Lemma 10.70.1. Let $R$ be a ring. Let $M$ be an $R$-module.

1. There exists an exact complex

$\ldots \to F_2 \to F_1 \to F_0 \to M \to 0.$

with $F_ i$ free $R$-modules.

2. If $R$ is Noetherian and $M$ finite over $R$, then we can choose the complex such that $F_ i$ is finite free. In other words, we can find an exact complex

$\ldots \to R^{\oplus n_2} \to R^{\oplus n_1} \to R^{\oplus n_0} \to M \to 0.$

Proof. Let us explain only the Noetherian case.
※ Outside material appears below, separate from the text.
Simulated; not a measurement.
{"formula": "Rb2InMoF6", "space_group": "Fm-3m", "property": "band gap", "method": {"name": "HSE06, without phonons or spin–orbit coupling", "program": "dft", "known_error": "In our one test on a magnet of a 4d or 5d metal HSE06's gap was about 2 eV wider than the measured one, and in 44 magnetic insulators of 3d metals it missed by 0.7 eV on average."}, "notes": ["Whether the gap is direct is judged in the zone of the magnetic cell, which is twice as large as the crystal's primitive cell and folds its bands.", "Excitations within a partly filled d shell can absorb light far below this gap.", "HSE06 with spin–orbit coupling isn't set up here for magnets.", "Spin–orbit coupling, which is left out, may change this gap.", "An atomic sphere holds only a third to three quarters of a 4d or 5d ion's spin.", "The remaining notes are on the crystal's structure and ground state.", "The gap in r²SCAN+U may be too narrow, but a U on Mo or W can also open a gap in a crystal that is really a metal.", "r²SCAN+U can choose the wrong magnetic order, or give one to a crystal that really has none."], "caution": "The crystal's structure or ground state is in some doubt; see the notes after the results.", "structure": {"cell": {"a": 9.225}, "sites": [["Rb", "8c", 0.25, 0.25, 0.25], ["In", "4a", 0, 0, 0], ["Mo", "4b", 0.5, 0.5, 0.5], ["F", "24e", 0.2764, 0, 0]], "relaxed_in": "r²SCAN+U (U = 2.7 eV on Mo)", "starting_structure": "a calculated one from the Alexandria database"}, "values": {"band_gap_eV": 4.16, "gap_type": "indirect, but nearly direct", "least_direct_gap_eV": 4.19, "band_gap_with_spin_orbit_eV": null, "sizes_of_the_largest_moments_within_atomic_spheres_μB": {"Mo": 1.74}}, "ground_state": {"method": "r²SCAN+U", "program": "dft", "energy_above_hull_meV_per_atom": 78, "band_gap_eV": 3.88, "magnetic_order": "antiferromagnetic"}, "notes_on_the_results": {"notes": ["The remaining notes are on the crystal's structure and ground state.", "The lowest calculated mixture of competing phases rests on the fitted energy of Mo, with which that metal's compounds are usually off by 0.1 eV for each of its atoms, and seldom by over 0.3. Alloys and other metal-rich compounds of Mo are left out in r²SCAN+U, and one of them might lower the mixture."]}, "run_times": {"this_property": ["HSE06 single point with band energies (20 atoms, 16 k-points, bands at 5 k-points, spin-polarised): 35 s on 16 vCPUs (Intel Xeon).", "PBEsol+U single point (20 atoms, 16 k-points, spin-polarised): 10 s on 4 vCPUs (Intel Xeon).", "HSE06 single point (20 atoms, 16 k-points, spin-polarised): 24 s on 16 vCPUs (Intel Xeon).", "Together these used 16 vCPU-minutes."]}}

As a first step choose a surjection $R^{n_0} \to M$. Then having constructed an exact complex of length $e$ we simply choose a surjection $R^{n_{e + 1}} \to \mathop{\mathrm{Ker}}(R^{n_ e} \to R^{n_{e-1}})$ which is possible because $R$ is Noetherian. $\square$

Comment #139 by on

In 2, replace "finite $R$" by "finite over $R$". Moreover, 2 seems to have too much hypotheses: If $R$ is coherent, then $M$ is finitely presented if and only if there is such an exact complex such that each $F_i$ is finite free. The proof is the same as above, with "because $R$ is Noetherian" replaced by "by 05CW and 05CX". (Unfortunalty, this needs the notion of and results about coherence appearing only in 05CU. It should probably be put after 05CX. The noetherian statement follows then from 05CY.)

Comment #141 by on

Maybe the material about coherent modules over coherent rings should be put in the chapter More on Algebra? Somewhere in the section on pseudo-coherent modules? In that language it says that a coherent module over a coherent ring is pseudo-coherent. In any case I think we leave this lemma like it is now and we add an additional one to cover the coherent case. OK?

Comment #142 by on

Oh, I have not seen that chapter. So, the coherent case might be incorporated in 066E.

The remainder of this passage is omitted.